Objectively, in the true end timeline, people suffered far more. People died, Amame is in jail, everything that happened in the explosion end- but for all of the suffering and pain, it wasn’t a world without meaning. Ryuki and the Mizukis were both still fighting in their own ways for the truth, to solve things- perhaps the past couldn’t be changed, and that better world may not exist to them, but their world still has meaning. Things may still be bittersweet, its not a perfect happy ending- but those are rare in life. Everyone is still finding their own way forward as best they can, and making the most of the life they’re living. No matter how you’ve struggled, there is still value in that life, and finding that value is something so very important. 
(Please note I’m not saying that people should suffer in life, or that you need to suffer for your life to have meaning- rather, I just want to say that a life where you have suffered is not meaningless. Experiencing loss and hardship is tragic, and often times traumatic, but your life still has meaning and you are not defined by the hardships you’ve experienced. There is always the chance that you will find a way to make things better tomorrow, that you will find the strength to start picking yourself up if you need to, and that is important and extremely meaningful.)
In the diverge route, everything is better, but the emotional connection with the player is gone. You’ve found what you were looking for, you’ve found that ‘happier ending’, and now the game is asking you what that should mean to you. What do you consider important from the narrative? What makes a story satisfying to you? What parts of this were drawing you in, investing you? We’ve removed the facade, this world is just a game- but it was a game that meant something to you, it got you invested, made you care, and it was satisfying as a result. It doesn’t matter that it was a game- we go along with it because we care, because we want to see what happens to these characters we like, and because seeing them struggle and fight and ultimately claim that ending song they so very deserved is a reward of its own.
So to me, the nil number is essentially asking you to think about your own personal relationships to media. What is it about the ending of a story that matters to you? Is a “perfect ending” all that matters for you to be happy, or are you actually looking for something else? It’s not intended to be a happy ending, despite it being a better one- it’s nil. A process has occurred, and something has changed, yet you have no more or less than you did before.

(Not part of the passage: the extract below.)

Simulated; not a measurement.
{"formula": "PbCeV2O8", "space_group": "I-4m2", "property": "Bader charges", "method": {"name": "r²SCAN, with Bader's analysis of the density", "program": "our DFT code", "known_error": "In our tests on over 100 crystals, our DFT code's and VASP's mean charges of an element differed by 0.01 e in the median, and by about 0.3 e at most, in perchlorates, where our DFT code's match a calculation with all the electrons."}, "notes": ["A Bader charge is not an oxidation state: in a salt it's usually smaller, and in an alloy it also counts how the atoms share the space.", "Our own script averages the atoms' charges, and gives any maximum of the density on a bond between two like atoms of a non-metal or metalloid to those atoms.", "The values leave out spin–orbit coupling.", "The remaining notes are on the crystal's structure and ground state.", "With spin–orbit coupling a gap in r²SCAN is usually too narrow, so it needn't be nearer the real one than the gap without."], "values": {"mean_charges_e": {"Pb": 1.58, "Ce": 2.48, "V": 2.25, "O": -1.07}, "mean_basin_volumes_Å3": {"Pb": 18.4, "Ce": 15.6, "V": 7.6, "O": 15.7}}, "structure": {"cell": {"a": 7.376, "c": 6.433}, "sites": [["Pb", "2a", 0, 0, 0], ["Ce", "2c", 0, 0.5, 0.25], ["V", "2b", 0, 0, 0.5], ["V", "2d", 0, 0.5, 0.75], ["O", "8i", 0.1876, 0, 0.6583], ["O", "8i", 0.3287, 0, 0.0709]], "relaxed_in": "r²SCAN", "starting_structure": "a calculated one, made by putting other elements into a structure from the Materials Project or the Crystallography Open Database and relaxing it with the learned potential PET-OMat"}, "ground_state": {"method": "r²SCAN", "program": "our DFT code", "energy_above_hull_meV_per_atom": 0, "magnetic_order": "none"}, "notes_on_the_results": {"notes": ["The remaining notes are on the crystal's structure and ground state.", "At its size, the gap in r²SCAN is typically 20 to 40% too narrow, by our tests, and can be under half the real one."]}, "run_times": {"this_property": ["Our DFT code, r²SCAN single point with Bader charges (12 atoms, 6×6×6 k-mesh): 59 s on 4 vCPUs (Intel Xeon)."]}}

Apologies again for rambling on here lmao I’m sure you probably did not intend for that. And again, this is just my personal interpretations of the ending- I’m sure other people will have their own too, and that’s part of the fun to me! It’s very ripe for analysis and discussion, I don’t want to present my views as the only “correct” way to look at things, I’m just giving my case here as best I can in hopes some people may enjoy reading my thoughts on the matter.
The diverge route stuff is fascinating to me because its challenging, it lingers, it makes me think about it and want more in a way that I know I’ll be better off never getting it. Expanding on the ending in the game would honestly feel counterproductive- it works so well to me because it feels hollow. We have frayed at the edges, and now we get to see what we’ve done. (not to say i won’t read fic tho bc there’s some cool fic out there already on the topic. hell yeah.)
So, yeah! I hope that made at least a little bit of sense to read through, thanks for reading if you did, and I hope that even if you don’t agree it was still a fun thing to look over lmao.